Master and Commander, but really the entire Aubrey/Maturin series (O’Brian)

Nathan has read the entire Aubrey/Maturin series like four times. I got as far as about the fifteenth book a year or so ago then life got in the way, so I restarted them again this October and I’m back up to number five. It was this series that inspired The Left-Handed Fate, my 1812 nautical fantasy (Fall 2014!). They are–I do not exaggerate–fabulous. They are exciting, they are hilarious, they are heartbreaking. Did you miss the point where I said they are hilarious? At times they are read-out-loud-to-whoever’s-in-the-room hilarious. And my McNally chum Steve Colca, who also happens to work at the series’ U.S. publisher, W.W. Norton, put it beautifully when he said he found them to be some of the best stories of male friendship ever. But did I mention they’re super-exciting? And also hilarious?

Any Which Wall (Laurel Snyder)

This is the one going to some young friends of mine: a few that I think are going to enjoy reading it aloud with their parents and a few that I think will adore reading it all on their own. The description explains that it was Laurel’s homage to Edward Eager and Edith Nesbit, and it took me right back to reading Half Magic as a kid. Except, of course, it’s more than just an homage; Any Which Wall has magic of its own in abundance, as well as whimsical illustrations by Leuyen Pham.

Moby Dick: the Cozy Classics Board Book Edition (Holman and Jack Wang, after Melville) 

This is going to Younger Nephew Phero, primarily because I think it will make his parents laugh their tails off. Didn’t finish Moby-Dick in time for your holiday Massive Book Club? No problem. Pick up one of these beauties and have all the salient points covered for you in a flash, one word at a time. Plus, the illustration of Angry Ahab is really not to be missed, and his leg gets its very own page.

The Dark is Rising Boxed Set (Susan Cooper) 

It’s winter, therefore The Dark is Rising. Enough said. (Although if you require a lengthier explanation, it’s here.) Get the set for someone who loves fantasy and mythology and beautifully atmospheric writing, and then tell that lucky recipient to start immediately with the second book, from which the series takes its name, then go back to Over Sea, Under Stone afterward. Nothing’s lost by reversing the order of the first two, and everything is gained by reading the book The Dark is Rising right now, between Midwinter and Twelfth Night, when the events of the story take place. Now if only it would flipping snow…

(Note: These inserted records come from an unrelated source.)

First-principles data

WNbPt2 in Cmmm, on the lattice of WMoPt2 by GGA-PBEsol → isotropic aggregate VS 2.938 km/s, Debye temperature ΘD from the average sound velocity 395.8 K
triclinic HgIn2PbI3Cl in No. 1, P1 order with 40% unlike pairs by MACE-MPA-0 (machine-learned potential) → isotropic aggregate VS 0.936 km/s, Debye temperature ΘD from the average sound velocity 90.24 K
orthorhombic Cu2CdSnSe3Te in No. 40 by PET-OMAD-S (machine-learned potential) → isotropic aggregate VS 1.767 km/s, Debye temperature ΘD from the average sound velocity 201.4 K
triclinic Co2NiIr2Al5 in No. 2, P-1 order by MACE-MPA-0 (machine-learned potential) → isotropic aggregate VS 3.206 km/s, Debye temperature ΘD from the average sound velocity 457.4 K
monoclinic Cs3KAg2Sb2 in No. 6 by GGA-PBEsol → isotropic aggregate VS 1.168 km/s, Debye temperature ΘD from the average sound velocity 115.3 K
orthorhombic CaZn2O3 in No. 71 by HSE → isotropic aggregate VS 3.253 km/s, Debye temperature ΘD from the average sound velocity 479.4 K
rhombohedral MoNi4 in No. 166 by GGA-PBEsol → isotropic aggregate VS 2.789 km/s, Debye temperature ΘD from the average sound velocity 413.1 K
orthorhombic AuCu2GeTe4 in No. 40 by SevenNet-0 (machine-learned potential) → isotropic aggregate VS 1.028 km/s, Debye temperature ΘD from the average sound velocity 114.3 K
tetragonal ZrMnPd6 in No. 123 by GGA-PBEsol → isotropic aggregate VS 2.585 km/s, Debye temperature ΘD from the average sound velocity 349.8 K
cubic CsHgCl3 in No. 221, on the lattice of CsPbCl3 by MACE-MPA-0 (machine-learned potential) → isotropic aggregate VS 0.970 km/s, Debye temperature ΘD from the average sound velocity 96.26 K
orthorhombic TaCu in No. 63 by HSE → isotropic aggregate VS 1.873 km/s, Debye temperature ΘD from the average sound velocity 254.9 K
orthorhombic FeRu3 in No. 25 by GGA-PBEsol → isotropic aggregate VS 4.084 km/s, Debye temperature ΘD from the average sound velocity 581.1 K
orthorhombic HgCd2SSe2 in No. 44 by r²SCAN → isotropic aggregate VS 1.567 km/s, Debye temperature ΘD from the average sound velocity 173.5 K
Al4P2AsSb in P3m1 by GGA-PBEsol → isotropic aggregate VS 3.346 km/s, Debye temperature ΘD from the average sound velocity 389.8 K
tetragonal Mn5Rh in No. 123 by GGA-PBEsol → isotropic aggregate VS 2.885 km/s, Debye temperature ΘD from the average sound velocity 424.7 K
tetragonal Ni2CoAl4 in No. 123 by GGA-PBEsol → isotropic aggregate VS 3.726 km/s, Debye temperature ΘD from the average sound velocity 527.5 K
triclinic W2Rh2CoAl5 in No. 1, P1 order by PET-OMat-S (machine-learned potential) → isotropic aggregate VS 2.843 km/s, Debye temperature ΘD from the average sound velocity 391.9 K
MgCd3Se3Te in Amm2 by GGA-PBEsol → isotropic aggregate VS 1.679 km/s, Debye temperature ΘD from the average sound velocity 182.8 K
monoclinic BeMg2Te2Se in No. 8 by r²SCAN → isotropic aggregate VS 2.030 km/s, Debye temperature ΘD from the average sound velocity 224.6 K
tetragonal AlMnPd6 in No. 123 by r²SCAN → isotropic aggregate VS 2.010 km/s, Debye temperature ΘD from the average sound velocity 276.3 K
Sr3Fe2O4F2 in I4/mmm by GGA-PBEsol → isotropic aggregate VS 2.796 km/s, Debye temperature ΘD from the average sound velocity 392.1 K
Rb2Se5 in C2/m by GGA-PBEsol → isotropic aggregate VS 1.527 km/s, Debye temperature ΘD from the average sound velocity 162.9 K
hexagonal Fe2GaC in No. 194 by GGA-PBEsol (remark: not the ground state) → isotropic aggregate VS 2.919 km/s, Debye temperature ΘD from the average sound velocity 449.4 K
orthorhombic copper cadmium tin selenide in No. 39 by PET-OMAD-S (machine-learned potential) → isotropic aggregate VS 1.679 km/s, Debye temperature ΘD from the average sound velocity 194.9 K
triclinic Cd3HgSeS3 in No. 1 by MACE-MPA-0 (machine-learned potential) → isotropic aggregate VS 1.591 km/s, Debye temperature ΘD from the average sound velocity 177.0 K
triclinic Sb4As2SeS2 in No. 2, P-1 order by PET-OMAD-S (machine-learned potential) → isotropic aggregate VS 1.476 km/s, Debye temperature ΘD from the average sound velocity 164.4 K
orthorhombic CaPb2Te3 in No. 71 by GGA-PBEsol → isotropic aggregate VS 1.860 km/s, Debye temperature ΘD from the average sound velocity 192.2 K
orthorhombic Al2STe2 in No. 44 by r²SCAN → isotropic aggregate VS 2.153 km/s, Debye temperature ΘD from the average sound velocity 229.2 K
SrCa2PbTe4 in P2/m by GGA-PBEsol → isotropic aggregate VS 2.037 km/s, Debye temperature ΘD from the average sound velocity 209.8 K
Rb2Li2ZrTe4 in C222 by GGA-PBEsol → isotropic aggregate VS 1.391 km/s, Debye temperature ΘD from the average sound velocity 141.3 K
trigonal Co3Pt4Cu5 in No. 156 by GGA-PBEsol → isotropic aggregate VS 2.400 km/s, Debye temperature ΘD from the average sound velocity 343.8 K
tetragonal HfTaMn2 in No. 141 by PET-OMat-S (machine-learned potential) → isotropic aggregate VS 2.323 km/s, Debye temperature ΘD from the average sound velocity 314.5 K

At the DFT-HSE06 level, KPd2GaSe4 (space group P4/nmm) shows a ΔE_f of -0.70 eV/atom. According to DFT-HSE06, Bi2MgO6 (space group P-31m, No. 162) has a theoretical min. direct gap of 2.92 eV, a theoretical band gap with SOC of 2.81 eV, a crystal density of 5.96 g/cm³ and an energy above the convex hull of competing phases of 213 meV per atom. Experiment gives Bi2MgO6 (phase not stated) a band gap of 1.8 eV (approximate, n-type conductor). Experiment gives Bi2MgO6 (trirutile, P42/mnm) a band gap of 1.66 eV (powder, UV-Vis diffuse reflectance). According to a learned potential (on structures that it relaxed and DFT didn't), Na2GeO3 (space group Cmc21, No. 36) (ion: H, by: interstitial, directions: 1) has a hydrogen interstitial migration energy along the most favorable pathway (machine-learning potential) of 0.33 eV. According to DFT-r2SCAN, Y27Ge53 (space group C2, No. 5) has an average volume per atom of 21.9 Å3/atom. According to the study of a defect (r²SCAN, against HSE06's band edges, with one trapped carrier's self-interaction removed), the Ca_La defect in La6TeO12 (space group R-3, No. 148) has a formation energy of the dopant with the Fermi level at midgap of 0.38 eV. At the RPA, on RPBE's structures level, the (111) Pt2NiGa surface (space group Fmmm, No. 69) shows an adsorption energy ΔE_ads of H at the random-phase approximation (RPA) level of -0.46 eV. According to DFT-r2SCAN, Al2GeO4F2 (space group P42/mnm, No. 136) has a bulk modulus K of 208 GPa. According to r²SCAN+rVV10, BaHgSe2 (space group Pnma, No. 62) has a ΔE_f of -1.35 eV/atom. According to r²SCAN+rVV10, the (101) face of omeiite (OsAs2) (space group Pnnm, No. 58) has a work function φ of 5.03 eV. At the B3LYP level, BeCd7PbSi7As12P4 (space group P1, No. 1) shows an average volume per atom of 24.2 Å3/atom. At the DFT-r2SCAN level, the He_i defect in Hf2Ta2N5 (space group C2/m, No. 12) shows a He–host binding energy for a single guest atom of -0.95 eV, a V(host + one He atom) − V(host) of 1.7 Å³ and a change in total magnetization of the cell upon insertion of one He atom of 0.00 μB. According to DFT-r2SCAN, the (110) TaPtAl surface (space group F-43m, No. 216) has an E_surf of 2.59 J/m². At the r²SCAN+rVV10 level, Sc3Nb3Os8Sn2 (space group Pm-3m) shows an average volume per atom of 16.1 Å3/atom. At the DFT-r2SCAN level, AgMg2AlTe4 (space group I-4, No. 82) shows a bulk modulus K of 42 GPa. According to DFT-PBEsol, V2O5 (space group Fdd2, No. 43) has a magnetic moment of 0.00 Bohr magnetons per atom. At the DFT-r2SCAN level, the (105) CaPt2Al2 surface (space group I4/mmm, No. 139) shows a work function φ of 3.56 eV. According to DFT-r2SCAN, SrBe4O5 (space group Pmn21, No. 31) has a bulk modulus K of 123 GPa. According to G₀W₀@r²SCAN (with r²SCAN's spin-orbit coupling added), SbB3Se6 (space group P-1, No. 2) has a theoretical spin-orbit-corrected G0W0 minimum direct gap of 3.28 eV and a theoretical energy difference between the lowest direct and fundamental quasiparticle gaps (G₀W₀ including spin–orbit coupling) of 0.12 eV. At the DFT-HSE06 level, GdAg2RhC16N12 (space group Pm, No. 6) shows a theoretical band-gap energy of 1.91 eV. At the DFT-PBEsol level, rhombohedral BiAlO3 shows a shear modulus of 79 GPa and an E of 200 GPa. At the DFT-r2SCAN level, Zn2VN3 (space group Cmc21, No. 36) shows a theoretical band-gap energy of 1.47 eV. In experiments on Zn2VN3 (alloy, P63mc), the band gap is 2.15 eV (film, optical transmittance edge). At the DFT-r2SCAN level, Ba3YCu4O8 (space group P4/mmm) shows a crystal density of 6.10 g/cm³, an energy above the convex hull of competing phases of 19 meV per atom, a cohesive energy of 5.08 eV/atom and a total DOS at the Fermi energy of 0.26 per eV per atom. At the DFT-PBEsol level, Cs2Zr9Ru12Al5Bi2 (space group P-4m2) shows a crystal density of 8.05 g/cm³, an energy above the convex hull of competing phases of 50 meV per atom and a total DOS at the Fermi energy of 0.67 per eV per atom. According to DFT-r2SCAN, CaAl2C2 (space group P-3m1, No. 164) has an ionisation energy of a hydrogen-like donor of 27.5 meV, an effective Bohr radius of a hydrogenic donor of 14.3 Å and a static dielectric constant for point-charge screening of 17.2. At the r²SCAN+rVV10 level, monoclinic FeAsO4 shows a ΔE_f of -1.50 eV/atom. Experiment gives it a formation enthalpy of -899 kJ/mol (298.15 K, calorimetry). At the r²SCANh level, MgSc7In23TcS48 (space group R3, No. 146) shows a crystal density of 4.41 g/cm³ and an energy above the convex hull of competing phases of 54 meV per atom. At the r²SCAN+rVV10 level, PdIn2I8 (space group C2/m, No. 12) shows a magnetic moment of 0.00 Bohr magnetons per atom. At the r²SCAN+rVV10 level, CaThGeTe (space group P4/mmm, No. 123) (face: (0 0 1)) shows a contribution of {001} to the surface area of the equilibrium crystal shape (ECS) of 36 %. According to DFT-r2SCAN, the (301) surface of Fe4Co5 (space group I4/mmm) has a work function φ of 4.86 eV. According to G₀W₀@r²SCAN, Tl3CaHgTa3O14 (space group R-3m) has a theoretical G0W0 band gap of 2.05 eV. At the HISS level, Lu2Zn4ThO4S5 (space group I-4m2, No. 119) shows a theoretical electronic band gap at the HISS level of 4.17 eV and an offset of the lowest direct gap above the band gap calculated with HISS of 0.00 eV. At the r²SCAN+rVV10 level, BaLa2SnOSe (space group P4/nmm, No. 129) shows a crystal density of 5.86 g/cm³, an energy above the convex hull of competing phases of 3 meV per atom, a cohesive energy of 5.49 eV/atom and a total DOS at the Fermi energy of 0.16 per eV per atom.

And of course, since it’s a these-make-great-gifts post, it wouldn’t really make sense for me not to remind you that, you know, The Broken Lands was just listed on Kirkus’s list of the 100 best teen books of 2012 as well as gift round-ups from sites as varied as From the Mixed-Up Files of Middle Grade Authors and Adafruit, and The Kairos Mechanism comes recommended in BoingBoing’s Gift Guide (I suspect, but cannot confirm, that there might be a link there whereby you can get The Kairos Mechanism for five bucks from McNally Jackson if you also purchase The Broken Lands). And there are also some potentially fun gifties in the way of thank yous to be found in the Arcana Shop right here. No big deal. I’m just saying.

Merry Christmas, Happy Hanukkah, and in general the happiest of holidays to all, with love!